FROM build AS publish RUN dotnet publish "Services.Image.csproj" -c Release -o /app/publish

FROM base AS final WORKDIR /app COPY --from=publish /app/publish .

WORKDIR /app/x64 RUN ln -s /usr/lib/x86_64-linux-gnu/libdl-2.31.so libdl.so RUN ln -s /usr/lib/x86_64-linux-gnu/liblept.so.5 liblept.so.5 RUN ln -s /usr/lib/x86_64-linux-gnu/liblept.so.5 libleptonica-1.80.0.so RUN ln -s /usr/lib/x86_64-linux-gnu/libtesseract.so.4.0.1 libtesseract41.so

WORKDIR /app ENTRYPOINT ["dotnet", "Services.Image.dll"]`

And we get a complete shutdown of the container when transferring a large file during text recognition. If you transfer a small file for processing, then everything works, the container does not "fall" There are errors in the container logs Error in boxClipToRectangle: box outside rectangle Error in pixScanForForeground: invalid box

error

1 how to reduce memory consumption while working? 2 how to prevent the "fall" of the container

sdcb commented 2 years ago

try lower the Detector MaxSize: all.Detector.MaxSize = 800; // default: 2048

sdcb commented 2 years ago

you Moscow? It shouldn't using ~40GB memory, can I check your Services.Image.dll?

TreF555 commented 2 years ago

I am from Moscow. I can't submit the whole code for verification. I can tell you how it works in general: 1 input pdf file with many pages 2 in parallel I transfer each page to a temporary file 3 each temporary file is passed for recognition, then everything is expected and the result of processing for all files is displayed.

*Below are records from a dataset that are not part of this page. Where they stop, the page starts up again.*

DFT results

[DFT-PBEsol] GeSb2Te4 [R-3m], +2% uniaxial strain along [1-100], other dimensions held: mean nearest-neighbour (NN) spacing = 2.980 Å, shortest Te–neighbor distance in the first coordination shell = 2.952 Å, first-shell Te bond distance (max.) = 3.288 Å
[PBE+D3(BJ)] Nb2SSe2Te [P3m1], on the lattice of Mo2SSe2Te: mean nearest-neighbour (NN) spacing = 2.566 Å, average Nb-site bond length (6 nearest neighbors) = 2.597 Å
[DFT-PBE] TiMoTe4, two-dimensional crystal, same cell size and shape as WMoTe4: mean nearest-neighbour (NN) spacing = 2.749 Å, height difference Δz between the highest and lowest atoms = 3.670 Å, average Ti-site bond length (8 nearest neighbors) = 2.939 Å
[DFT-PBEsol] monoclinic ordered InSe0.25S0.75 [Pm, #6], applied [001]–[010] shear of +2.4%: mean nearest-neighbour (NN) spacing = 2.539 Å, shortest In–neighbor distance in the first coordination shell = 2.511 Å, first-shell In bond distance (max.) = 2.780 Å
[DFT-PBEsol] orthorhombic ordered W0.5Mo0.5N [Pmm2, #25], applied [001]–[100] shear of +3%: mean nearest-neighbour (NN) spacing = 2.155 Å, shortest W–neighbor distance in the first coordination shell = 2.145 Å, first-shell W bond distance (max.) = 2.191 Å
[PBE+D3(BJ)] WMoS4 [P-6m2], +2% uniaxial strain along [1-100], other dimensions held: mean nearest-neighbour (NN) spacing = 2.406 Å, shortest W–neighbor distance in the first coordination shell = 2.409 Å, first-shell W bond distance (max.) = 2.423 Å
[DFT (LDA)] tetragonal Mg2PbAsBr3 [P4/mmm, #123], same cell size and shape as Mg2PbPBr3: mean nearest-neighbour (NN) spacing = 2.806 Å, average As-site bond length (6 nearest neighbors) = 2.811 Å
[DFT-PBEsol] trigonal In3Ga3N4As2 [P3m1, #156], uniaxially strained by +2.25% along [0001], zero transverse strain: mean nearest-neighbour (NN) spacing = 2.174 Å, shortest In–neighbor distance in the first coordination shell = 2.147 Å, first-shell In bond distance (max.) = 2.223 Å
[DFT-PBEsol] rhombohedral ordered Sn0.25Si0.25Ge0.5 [R3m, #160], -3% biaxial (0001) strain at constant perpendicular cell length: mean nearest-neighbour (NN) spacing = 2.438 Å, shortest Si–neighbor distance in the first coordination shell = 2.361 Å, first-shell Si bond distance (max.) = 2.421 Å
[DFT-PBE] rhombohedral MgZnSiGeO6 [R3, #146], +3% biaxial (0001) strain at constant perpendicular cell length: mean nearest-neighbour (NN) spacing = 1.897 Å, shortest Ge–neighbor distance in the first coordination shell = 1.916 Å, first-shell Ge bond distance (max.) = 2.004 Å
[DFT-PBE] tetragonal SrCa2F6 [I4/mmm, #139], +2% biaxial (001) strain at constant perpendicular cell length: mean nearest-neighbour (NN) spacing = 2.454 Å, shortest F–neighbor distance in the first coordination shell = 2.443 Å, first-shell F bond distance (max.) = 3.000 Å
[DFT-PBEsol] monoclinic Hf2TaCN2 [Pm, #6], same cell size and shape as Hf2ZrCN2: mean nearest-neighbour (NN) spacing = 2.252 Å, average Ta-site bond length (6 nearest neighbors) = 2.272 Å
[DFT-PBEsol] trigonal ordered Ta0.5Nb0.5N [P3m1, #156], uniaxially strained by +2% along [11-20], zero transverse strain: mean nearest-neighbour (NN) spacing = 2.196 Å, shortest Ta–neighbor distance in the first coordination shell = 2.192 Å, first-shell Ta bond distance (max.) = 2.219 Å
[DFT-PBE] AuAgSn2 [P-6m2], on the lattice of AuCuSn2: mean nearest-neighbour (NN) spacing = 2.741 Å, average Ag-site bond length (8 nearest neighbors) = 2.785 Å
[DFT-PBEsol] hexagonal MnB2 [P6/mmm, #191], +1.6% biaxial (0001) strain at constant perpendicular cell length: mean nearest-neighbour (NN) spacing = 1.925 Å, shortest Mn–neighbor distance in the first coordination shell = 2.269 Å, first-shell Mn bond distance (max.) = 2.269 Å
[DFT-PBEsol] rhombohedral AgCoO2 [R-3m, #166], uniaxially strained by +1.5% along [0001], zero transverse strain: mean nearest-neighbour (NN) spacing = 1.962 Å, shortest Ag–neighbor distance in the first coordination shell = 2.152 Å, first-shell Ag bond distance (max.) = 2.152 Å
[DFT-PBE] Ge5SnO6, two-dimensional crystal: mean nearest-neighbour (NN) spacing = 2.010 Å, height difference Δz between the highest and lowest atoms = 2.265 Å, unit-cell parameter a = 4.182 Å, unit cell dimension b = 9.515 Å, average Ge-site bond length (4 nearest neighbors) = 2.115 Å
[DFT (r2SCAN)] InGaSSe, sheet, -1% biaxial strain in its plane: mean nearest-neighbour (NN) spacing = 2.492 Å, height difference Δz between the highest and lowest atoms = 5.031 Å, shortest Ga–neighbor distance in the first coordination shell = 2.393 Å, first-shell Ga bond distance (max.) = 2.621 Å
[DFT-PBEsol] hexagonal BaSi2 [P6/mmm, #191], uniaxially strained by +1% along [1-100], zero transverse strain: mean nearest-neighbour (NN) spacing = 2.736 Å, shortest Ba–neighbor distance in the first coordination shell = 3.451 Å, first-shell Ba bond distance (max.) = 3.468 Å
[DFT-PBEsol] tetragonal RbAgO [I4/mmm, #139], same cell size and shape as CsAgO: mean nearest-neighbour (NN) spacing = 2.318 Å, average Rb-site bond length (4 nearest neighbors) = 2.974 Å
[DFT-PBE] LaMn2Ge2 [I4/mmm], +2.25% shear strain between [001] and [100]: mean nearest-neighbour (NN) spacing = 2.583 Å, shortest La–neighbor distance in the first coordination shell = 3.178 Å, first-shell La bond distance (max.) = 3.490 Å
[DFT-PBE] NiCoO2 [R-3m], on the lattice of PtCoO2: mean nearest-neighbour (NN) spacing = 1.945 Å, average Ni-site bond length (2 nearest neighbors) = 1.944 Å
[DFT-PBEsol] tetragonal Cu2TiPd [P4/mmm, #123] (remark: doubtful): mean nearest-neighbour (NN) spacing = 2.643 Å
[DFT (r2SCAN)] monoclinic TaW2Mo2 [C2/m, #12], +1.6% biaxial (001) strain at constant perpendicular cell length: mean nearest-neighbour (NN) spacing = 2.765 Å, shortest Mo–neighbor distance in the first coordination shell = 2.763 Å, first-shell Mo bond distance (max.) = 2.856 Å
[rVV10] monoclinic VSnTe4 [P2/m, #10], same cell size and shape as VPtTe4: mean nearest-neighbour (NN) spacing = 2.745 Å, average Sn-site bond length (6 nearest neighbors) = 2.953 Å
[DFT-PBE] triclinic AgScSTe [P1, #1], same cell size and shape as AgInSTe: mean nearest-neighbour (NN) spacing = 2.591 Å, average Sc-site bond length (4 nearest neighbors) = 2.649 Å
[DFT-PBE] trigonal ZrTi2N3 [P-3m1, #164], uniaxially strained by +1.5% along [0001], zero transverse strain: mean nearest-neighbour (NN) spacing = 2.178 Å, shortest N–neighbor distance in the first coordination shell = 2.158 Å, first-shell N bond distance (max.) = 2.272 Å
[DFT-PBE] cubic ZrOS [P2_13, #198], uniaxially strained by +1.5% along [111], zero transverse strain: mean nearest-neighbour (NN) spacing = 2.265 Å, shortest O–neighbor distance in the first coordination shell = 2.102 Å, first-shell O bond distance (max.) = 2.115 Å
[DFT-PBEsol] InAuPdSn [P3m1], on the lattice of InAuNiSn: mean nearest-neighbour (NN) spacing = 2.640 Å, average Pd-site bond length (8 nearest neighbors) = 2.659 Å
[DFT (LDA)] rock-salt HfC [Fm-3m], +2.25% shear strain between [001] and [110]: mean nearest-neighbour (NN) spacing = 2.289 Å, shortest Hf–neighbor distance in the first coordination shell = 2.289 Å, first-shell Hf bond distance (max.) = 2.289 Å
[DFT-PBEsol] BiSbS3, two-dimensional crystal: mean nearest-neighbour (NN) spacing = 2.724 Å, height difference Δz between the highest and lowest atoms = 6.534 Å, unit-cell parameter a = 3.925 Å, d_avg (S site to first-shell neighbours) = 2.798 Å
[DFT-PBE] tetragonal HfVN2 [P4/mmm, #123], same cell size and shape as HfNbN2: mean nearest-neighbour (NN) spacing = 2.238 Å, average V-site bond length (6 nearest neighbors) = 2.239 Å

This machine is 24 cores 50 gigabytes of memory If you specify specific pages, for example 3,4,5,6, then the container does not crash and works, the problem arises if you process all the pages from the source file, and there may be 100 and 200 pages or more. When working in parallel, maxDegreeOfParallelism = Environment.ProcessorCount / 2 is now set, i.e., in principle, the server is half loaded.

sdcb commented 2 years ago

It seems you're not using MKLDNN library(maybe fallbacked into openblas), which only consume 1 thread when applying the OCR. The server is unlikely half loaded if you using MKLDNN:

  1. Uninstall the openblas NuGet library(don't required when not install)
  2. Install NuGet Package: https://www.nuget.org/packages/Sdcb.PaddleInference.runtime.win64.mkl
  3. Specify PaddleConfig.Defaults.UseMkldnn = true; at very begging of your code

After that, you can specify maxDegreeOfParallelism to lower values.

The main reason of OutOfMemory is 1 OCR job consumes very large of memory.

TreF555 commented 2 years ago

Thanks for the answer. While decided to reduce the number of page processing in parallel. At the same time, we indicate no more than 5 pages, the container is still holding, it does not "fall". Regarding the question "1 OCR job consumes very large of memory" will something be fixed?

sdcb commented 2 years ago

No, because it's consuming expected amount of memory, but you can lower the amount by specify all.Detector.MaxSize = 800 (default is 2048)

Or using openblas instead of mkldnn.